What do they gain from giving everything the most confusing names possible?

Sockets LGA1155, LGA1150, LGA1151. CPUs only differentiated by a jumble of digits anymore.

Something is seriously wrong with your product naming strategy when it needs to be clarified that ARM7 != ARMv7.

1 comments

Intel uses the letters to indicate the type of connection between the CPU and motherboard. So LGA = Land Grid Array [1]. The number is the number of pins/contacts connecting the CPU to the motherboard. So LGA1155 is a Land Grid Array Socket with 1,155 pins.

It's definitely not random, at least not with Intel. ARM is confusing as hell though. Part of the issue is that there is the ARM Instruction Set Architecture (ISA) that has different versions, and then there are different ARM CPU architectures, but those two don't necessarily need to correspond.

[1] https://en.wikipedia.org/wiki/Land_grid_array

So LGA1155 is a Land Grid Array Socket with 1,155 pins.
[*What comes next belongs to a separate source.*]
Simulation summary

rev-vdW-DF2 gives substitutional Ge at the Ru site 4.2 Å below the Al/Ru-terminated RuAl(110) surface (remark: this method missed its lab check on pure metals) a substitution energy of Ge for Ru relative to bulk Ge and bulk Ru of 1.01 eV. BEEF-vdW on rescaled rev-vdW-DF2 geometries predicts that one oxygen atom incorporated on the titanium sublattice of C54-type TiSi2 at 4.7 Å below the silicon-terminated (111) face (a < b < c setting, O relaxes off-site) (remark: the same calculation in rev-vdW-DF2 missed its lab check on pure metals; the clean surface is partly reconstructed) has a substitution energy of O for Ti (O referenced to gas-phase H2O minus H2, Ti to solid Ti) of 3.70 eV. BEEF-vdW on rescaled rev-vdW-DF2 geometries gives Ta_Al in Al3Ti(110) (Al-terminated, top-plane site) (remark: the same calculation in rev-vdW-DF2 missed its lab check on pure metals) a substitution energy of Ta for Al relative to bulk Ta and bulk Al of 2.03 eV and an energy of segregation from the corresponding site 5.4 Å deep to this site (negative if favorable) of 0.75 eV. rev-vdW-DF2 predicts that Sb substituting for one Ru atom at a depth of 4.2 Å in Ru/Si-terminated RuSi(110) (CsCl structure) (remark: this method missed its lab check on pure metals) has a substitution energy of Sb for Ru (Sb referenced to gas-phase SbH3 minus 3/2 H2, Ru to solid Ru) of 3.97 eV.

Their scheme may be somewhat internally consistent (until they change it again next year). The information it conveys remains completely useless.

Nobody cares about the number of pins on a socket or which "generation" a CPU belongs to.
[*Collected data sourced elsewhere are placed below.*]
| Crystal | Symmetry | System | Theory | Remark | E<sub>vac</sub> − E<sub>CBM</sub> [eV] | measured |
|---|---|---|---|---|---|---|
| ordered ZrNCl<sub>0.75</sub>Br<sub>0.25</sub> | - | two-dimensional crystal | GGA-PBEsol | doubtful | 4.72 | - |
| HfO2 | P42/nmc | (100) surface, 5.3 Å film | GGA-PBE | - | 2.04 | HfO2 (phase not stated): electron affinity = 2.5 eV |
| Ge2N2O | - | (110) film, about 9 Å thick, with As for the outermost N | HSEsol | - | 5.02 | - |
| trigonal ordered In<sub>0.5</sub>Ga<sub>0.5</sub>Se | P3m1, trigonal | two-dimensional crystal, 2 ML | LDA | doubtful | 4.81 | - |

We want to know which CPU is compatible to which socket, and how CPUs compare on their key metrics.

So here's a useful naming scheme: Sockets should be called S1, S2, S3 [...]

CPUs should be called: S1-8-40W-PM15000

That would be an 8 core CPU for Socket S1 that draws 40W and scores PassMark 15000.

If Intel & co insist on making us sift through hostile numeric identifiers then they should at least make them useful.